What is required: Whenever a line in the data holds the string "GPAW", pull that line out.

Task material:
Relaxed structures: Ni13In9 with Zn on 4 of 9 In sites

The cell and atoms relaxed within their starting symmetry. The learned potential PET-MAD chose the sites of any additives.

The crystal (In5Ni13Zn4), relaxed in r2SCAN:
22
Lattice="6.4237 0.0463 -0.0652 -1.3457 6.3515 -0.0499 -2.6168 -3.2666 7.1996" pbc="T T T"
Ni 4.563 1.727 -0.027
Ni 2.643 5.836 0.948
Ni 0.592 2.207 1.121
In 4.92 4.09 1.219
Zn 1.691 0.108 1.682
Ni 3.207 2.049 1.966
Zn -0.945 0.778 2.333
In 1.567 4.036 2.542
Ni -0.702 2.977 3.445
Ni -1.247 -1.493 3.505
Ni 3.3 0.132 3.525
Ni 1.233 1.554 3.574
In 1.027 -1.062 4.6
In 3.532 2.554 4.637
Ni -0.819 0.772 4.754
Zn 0.298 2.664 5.738
In -2.416 -0.962 5.814
Ni 2.021 0.888 5.873
Ni -0.312 -2.39 6.688
Ni -2.032 1.493 7.023
Zn -0.042 0.087 7.088
Ni 2.377 3.131 7.081

Relaxed crystal structures

Ag3Mg4F12 (Im-3), relaxed in r2SCAN:
{"group": "Im-3", "cell": {"a": 7.747}, "sites": [["Ag", "6b", 0, 0.5, 0.5], ["Mg", "8c", 0.25, 0.25, 0.25], ["F", "24g", 0, 0.2138, 0.2917]]}

LiAgF3 (Cmmm), relaxed in r2SCAN:
{"group": "Cmmm", "cell": {"a": 7.682, "b": 10.354, "c": 3.065}, "sites": [["Li", "4e", 0.25, 0.25, 0], ["Ag", "2c", 0.5, 0, 0.5], ["Ag", "2d", 0, 0, 0.5], ["F", "4i", 0, 0.1435, 0], ["F", "8q", 0.1942, 0.3645, 0.5]]}

CaAgF5 (P-1), relaxed in r2SCAN:
{"group": "P-1", "cell": {"a": 5.599, "b": 5.934, "c": 7.736, "alpha": 108.44, "beta": 97.03, "gamma": 110.51}, "sites": [["Ag", "1a", 0, 0, 0], ["Ag", "1g", 0, 0.5, 0.5], ["Ca", "2i", 0.4558, 0.2237, 0.7626], ["F", "2i", 0.0611, 0.91, 0.7334], ["F", "2i", 0.2425, 0.4355, 0.6524], ["F", "2i", 0.2813, 0.8857, 0.0878], ["F", "2i", 0.2982, 0.354, 0.0386], ["F", "2i", 0.3038, 0.7683, 0.469]]}

Li2AgF6 (P42/mnm), relaxed in HSE06:
{"group": "P4_2/mnm", "cell": {"a": 4.809, "c": 8.958}, "sites": [["Li", "4e", 0, 0, 0.3439], ["Ag", "2a", 0, 0, 0], ["F", "4f", 0.3059, 0.3059, 0], ["F", "8j", 0.3137, 0.3137, 0.3404]]}

Ag2F5 (P-1), relaxed in r2SCAN:
{"group": "P-1", "cell": {"a": 4.923, "b": 7.369, "c": 11.171, "alpha": 88.85, "beta": 90.67, "gamma": 105.83}, "sites": [["Ag", "1a", 0, 0, 0], ["Ag", "1b", 0, 0, 0.5], ["Ag", "1c", 0, 0.5, 0], ["Ag", "1g", 0, 0.5, 0.5], ["Ag", "2i", 0.4549, 0.2876, 0.2674], ["Ag", "2i", 0.4561, 0.7781, 0.2515], ["F", "2i", 0.0154, 0.66, 0.6357], ["F", "2i", 0.0724, 0.777, 0.9236], ["F", "2i", 0.114, 0.6252, 0.1604], ["F", "2i", 0.1631, 0.7307, 0.4077], ["F", "2i", 0.2094, 0.0551, 0.6599], ["F", "2i", 0.3089, 0.1697, 0.9137], ["F", "2i", 0.3453, 0.0502, 0.1835], ["F", "2i", 0.3888, 0.1443, 0.4189], ["F", "2i", 0.4423, 0.4754, 0.6468], ["F", "2i", 0.4723, 0.5709, 0.8797]]}

Ag2F3 (R-3c), relaxed in r2SCAN:
{"group": "R-3c", "cell": {"a": 5.666, "c": 16.447}, "sites": [["Ag", "12c", 0, 0, 0.1544], ["F", "18e", 0.3103, 0, 0.25]]}

LiAg2F4 (Fddd), relaxed in r2SCAN:
{"group": "Fddd", "origin": 2, "cell": {"a": 6.194, "b": 9.868, "c": 12.268}, "sites": [["Li", "8a", 0.125, 0.125, 0.125], ["Ag", "16f", 0.125, 0.4684, 0.125], ["F", "32h", 0.0481, 0.2596, 0.4527]]}

EuAgF4 (I41/amd), relaxed in r2SCAN:
{"group": "I4_1/amd", "origin": 2, "cell": {"a": 5.653, "c": 11.037}, "sites": [["Ag", "4a", 0, 0.75, 0.125], ["Eu", "4b", 0, 0.25, 0.375], ["F", "16f", 0.2738, 0, 0]]}
Relaxed structures: PbO on SnS

In the stack, the two sheets are strained by up to about 3% to share a cell.

The stack (O18Pb18S16Sn16), relaxed in r2SCAN+rVV10:
68
Lattice="8.7534 0 0 -4.8202 15.869 0 0 0 22.9395" pbc="T T F"
Sn 2.355 1.956 7.035
Sn 6.732 1.953 7.016
Sn 2.233 5.929 7.028
Sn 6.624 5.936 6.994
Sn -2.236 9.89 7.025
Sn 2.127 9.886 7.024
Sn -2.353 13.866 7.015
Sn 2.009 13.869 7.007
S 3.822 11.932 7.324
S 4.153 0.026 7.444
S 8.533 0.026 7.416
S -0.329 3.994 7.355
S 4.042 3.996 7.388
S -0.441 7.963 7.437
S 3.93 7.958 7.425
S -0.553 11.926 7.414
S 6.2 5.98 9.528
S 1.926 2.006 9.586
S 6.279 2.01 9.561
S 1.793 5.966 9.577
S -2.685 9.946 9.567
S 1.692 9.941 9.58
S -2.779 13.91 9.553
S 1.578 13.908 9.552
Sn 0.079 3.927 9.906
Sn 4.485 3.962 9.927
Sn 4.239 11.886 9.87
Sn 0 7.901 9.981
Sn 4.39 7.905 9.958
Sn -0.119 11.874 9.959
Sn -4.588 15.833 9.958
Sn -0.219 15.841 9.98
Pb 7.328 1.059 13.496
Pb 3.877 2.795 13.516
Pb 0.446 4.593 13.53
Pb 5.732 6.339 13.494
Pb 2.268 8.104 13.5
Pb -1.18 9.87 13.495
Pb 4.129 11.622 13.542
Pb 0.675 13.399 13.502
Pb -2.782 15.159 13.498
O 0.303 0.174 14.737
O 2.952 1.039 14.708
O -0.493 2.822 14.688
O 4.811 4.575 14.682
O 1.358 6.35 14.719
O 4.003 7.221 14.735
O -2.105 8.101 14.683
O 0.54 8.99 14.748
O 3.194 9.857 14.706
O -0.25 11.636 14.685
O -3.701 13.4 14.703
O -1.054 14.276 14.74
O 1.593 15.159 14.691
O 5.608 1.93 14.764
O 2.165 3.693 14.77
O -1.295 5.465 14.753
O -2.895 10.743 14.775
O 2.398 12.514 14.763
Pb 4.688 0.163 15.941
Pb 1.224 1.926 15.94
Pb 6.532 3.699 15.935
Pb 3.095 5.463 15.941
Pb -0.381 7.233 15.941
Pb 4.929 8.971 15.939
Pb 1.462 10.748 15.94
Pb -1.969 12.517 15.94
Pb 3.321 14.286 15.937

Relaxed structures: Te

In pure Te, a fraction x of the Te atoms was replaced by Se. Every composition used one cell of 12 atoms, and the atoms and the lattice relaxed.

Te (P3121), relaxed in vdW-DF2 (SIESTA):
{"group": "P3_121", "cell": {"a": 4.733, "c": 6.13}, "sites": [["Te", "3a", 0, 0.2689, "2/3"]]}

Te2Se (C2), relaxed in r2SCAN+D3(BJ) (our DFT code):
{"group": "C2", "cell": {"a": 7.503, "b": 4.475, "c": 5.623, "beta": 91.16}, "sites": [["Se", "2a", 0, 0.7586, 0], ["Te", "4c", 0.1335, 0.1207, 0.3271]]}

Te2Se (C2), relaxed in rVV10 (our DFT code):
{"group": "C2", "cell": {"a": 7.563, "b": 4.463, "c": 5.731, "beta": 90.83}, "sites": [["Se", "2a", 0, 0.7477, 0], ["Te", "4c", 0.1385, 0.1261, 0.327]]}

TeSe (P2), relaxed in r2SCAN+D3(BJ) (our DFT code):
{"group": "P2", "cell": {"a": 5.482, "b": 4.369, "c": 7.768, "beta": 90.95}, "sites": [["Se", "1c", 0.5, 0.2431, 0], ["Se", "2e", 0.1554, 0.3784, 0.3912], ["Te", "1d", 0.5, 0.7502, 0.5], ["Te", "2e", 0.1728, 0.875, 0.8714]]}

TeSe (P2), relaxed in rVV10 (our DFT code):
{"group": "P2", "cell": {"a": 5.637, "b": 4.343, "c": 7.656, "beta": 91.09}, "sites": [["Se", "1c", 0.5, 0.2586, 0], ["Se", "2e", 0.1551, 0.3698, 0.3847], ["Te", "1d", 0.5, 0.759, 0.5], ["Te", "2e", 0.1736, 0.8714, 0.8659]]}

TeSe (P2), relaxed in vdW-DF2 (SIESTA):
{"group": "P2", "cell": {"a": 5.751, "b": 4.529, "c": 7.983, "beta": 91.12}, "sites": [["Se", "1c", 0.5, 0.2573, 0], ["Se", "2e", 0.1554, 0.369, 0.3839], ["Te", "1d", 0.5, 0.7549, 0.5], ["Te", "2e", 0.1728, 0.8749, 0.8675]]}

TeSe11 (C2), relaxed in r2SCAN+D3(BJ) (our DFT code):
{"group": "C2", "cell": {"a": 15.059, "b": 8.657, "c": 5.093, "beta": 90.13}, "sites": [["Se", "2b", 0, 0.1196, 0.5], ["Se", "4c", 0.0567, 0.9524, 0.1658], ["Se", "4c", 0.0587, 0.4348, 0.1575], ["Se", "4c", 0.192, 0.6903, 0.8395], ["Se", "4c", 0.196, 0.1905, 0.8247], ["Se", "4c", 0.2484, 0.859, 0.5058], ["Te", "2b", 0, 0.6263, 0.5]]}

TeSe11 (C2), relaxed in rVV10 (our DFT code):
{"group": "C2", "cell": {"a": 14.768, "b": 8.499, "c": 5.254, "beta": 90.22}, "sites": [["Se", "2b", 0, 0.1257, 0.5], ["Se", "4c", 0.0601, 0.9489, 0.1659], ["Se", "4c", 0.062, 0.4309, 0.1575], ["Se", "4c", 0.1889, 0.688, 0.8383], ["Se", "4c", 0.1927, 0.1871, 0.8242], ["Se", "4c", 0.2489, 0.8662, 0.5048], ["Te", "2b", 0, 0.6322, 0.5]]}

Se (P3121), relaxed in vdW-DF2 (SIESTA):
{"group": "P3_121", "cell": {"a": 4.382, "c": 5.312}, "sites": [["Se", "3a", 0, 0.7599, "2/3"]]}

Relaxed structures: RhSn2

In RhSn2, every Sn atom was replaced by Si, Ge, In or Pb. Each began in the structure of RhSn2, and the atoms and the lattice relaxed within its symmetry.

RhSn2 (Fm-3m), relaxed in WC (GPAW):
{"group": "Fm-3m", "cell": {"a": 6.333}, "sites": [["Rh", "4a", 0, 0, 0], ["Sn", "8c", 0.25, 0.25, 0.25]]}

RhSn2 (Fm-3m), relaxed in OFR2 (VASP):
{"group": "Fm-3m", "cell": {"a": 6.324}, "sites": [["Rh", "4a", 0, 0, 0], ["Sn", "8c", 0.25, 0.25, 0.25]]}

RhSn2 (Fm-3m), relaxed in SCAN (GPAW):
{"group": "Fm-3m", "cell": {"a": 6.321}, "sites": [["Rh", "4a", 0, 0, 0], ["Sn", "8c", 0.25, 0.25, 0.25]]}

RhSi2 (Fm-3m), relaxed in WC (GPAW):
{"group": "Fm-3m", "cell": {"a": 5.66}, "sites": [["Rh", "4a", 0, 0, 0], ["Si", "8c", 0.25, 0.25, 0.25]]}

RhSi2 (Fm-3m), relaxed in OFR2 (VASP):
{"group": "Fm-3m", "cell": {"a": 5.64}, "sites": [["Rh", "4a", 0, 0, 0], ["Si", "8c", 0.25, 0.25, 0.25]]}

RhSi2 (Fm-3m), relaxed in SCAN (GPAW):
{"group": "Fm-3m", "cell": {"a": 5.638}, "sites": [["Rh", "4a", 0, 0, 0], ["Si", "8c", 0.25, 0.25, 0.25]]}

RhGe2 (Fm-3m), relaxed in WC (GPAW):
{"group": "Fm-3m", "cell": {"a": 5.887}, "sites": [["Ge", "8c", 0.25, 0.25, 0.25], ["Rh", "4a", 0, 0, 0]]}

RhGe2 (Fm-3m), relaxed in OFR2 (VASP):
{"group": "Fm-3m", "cell": {"a": 5.87}, "sites": [["Ge", "8c", 0.25, 0.25, 0.25], ["Rh", "4a", 0, 0, 0]]}

RhGe2 (Fm-3m), relaxed in SCAN (GPAW):
{"group": "Fm-3m", "cell": {"a": 5.85}, "sites": [["Ge", "8c", 0.25, 0.25, 0.25], ["Rh", "4a", 0, 0, 0]]}

RhIn2 (Fm-3m), relaxed in WC (GPAW):
{"group": "Fm-3m", "cell": {"a": 6.294}, "sites": [["In", "8c", 0.25, 0.25, 0.25], ["Rh", "4a", 0, 0, 0]]}

RhIn2 (Fm-3m), relaxed in SCAN (GPAW):
{"group": "Fm-3m", "cell": {"a": 6.295}, "sites": [["In", "8c", 0.25, 0.25, 0.25], ["Rh", "4a", 0, 0, 0]]}

RhPb2 (Fm-3m), relaxed in WC (GPAW):
{"group": "Fm-3m", "cell": {"a": 6.582}, "sites": [["Pb", "8c", 0.25, 0.25, 0.25], ["Rh", "4a", 0, 0, 0]]}

RhPb2 (Fm-3m), relaxed in OFR2 (VASP):
{"group": "Fm-3m", "cell": {"a": 6.572}, "sites": [["Pb", "8c", 0.25, 0.25, 0.25], ["Rh", "4a", 0, 0, 0]]}

RhPb2 (Fm-3m), relaxed in SCAN (GPAW):
{"group": "Fm-3m", "cell": {"a": 6.59}, "sites": [["Pb", "8c", 0.25, 0.25, 0.25], ["Rh", "4a", 0, 0, 0]]}

RhPb2 (Fm-3m), relaxed in HSE06 (our DFT code):
{"group": "Fm-3m", "cell": {"a": 6.579}, "sites": [["Pb", "8c", 0.25, 0.25, 0.25], ["Rh", "4a", 0, 0, 0]]}

RhGe2 (Fm-3m), held on the lattice of RhSn2, relaxed in r2SCAN (our DFT code):
{"group": "Fm-3m", "cell": {"a": 6.346}, "sites": [["Ge", "8c", 0.25, 0.25, 0.25], ["Rh", "4a", 0, 0, 0]]}

RhGe2 (Fm-3m), held on the lattice of RhSn2, relaxed in PBEsol (our DFT code):
{"group": "Fm-3m", "cell": {"a": 6.319}, "sites": [["Ge", "8c", 0.25, 0.25, 0.25], ["Rh", "4a", 0, 0, 0]]}

RhGe2 (Fm-3m), held on the lattice of RhSn2, relaxed in WC (GPAW):
{"group": "Fm-3m", "cell": {"a": 6.333}, "sites": [["Ge", "8c", 0.25, 0.25, 0.25], ["Rh", "4a", 0, 0, 0]]}

RhGe2 (Fm-3m), held on the lattice of RhSn2, relaxed in OFR2 (VASP):
{"group": "Fm-3m", "cell": {"a": 6.324}, "sites": [["Ge", "8c", 0.25, 0.25, 0.25], ["Rh", "4a", 0, 0, 0]]}

RhGe2 (Fm-3m), held on the lattice of RhSn2, relaxed in SCAN (GPAW):
{"group": "Fm-3m", "cell": {"a": 6.321}, "sites": [["Ge", "8c", 0.25, 0.25, 0.25], ["Rh", "4a", 0, 0, 0]]}

RhGe2 (Fm-3m), held on the lattice of RhSn2, relaxed in HSE06 (our DFT code):
{"group": "Fm-3m", "cell": {"a": 6.318}, "sites": [["Ge", "8c", 0.25, 0.25, 0.25], ["Rh", "4a", 0, 0, 0]]}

Answer area:
RhSn2 (Fm-3m), relaxed in WC (GPAW):
RhSn2 (Fm-3m), relaxed in SCAN (GPAW):
RhSi2 (Fm-3m), relaxed in WC (GPAW):
RhSi2 (Fm-3m), relaxed in SCAN (GPAW):
RhGe2 (Fm-3m), relaxed in WC (GPAW):
RhGe2 (Fm-3m), relaxed in SCAN (GPAW):
RhIn2 (Fm-3m), relaxed in WC (GPAW):
RhIn2 (Fm-3m), relaxed in SCAN (GPAW):
RhPb2 (Fm-3m), relaxed in WC (GPAW):
RhPb2 (Fm-3m), relaxed in SCAN (GPAW):
RhGe2 (Fm-3m), held on the lattice of RhSn2, relaxed in WC (GPAW):
RhGe2 (Fm-3m), held on the lattice of RhSn2, relaxed in SCAN (GPAW):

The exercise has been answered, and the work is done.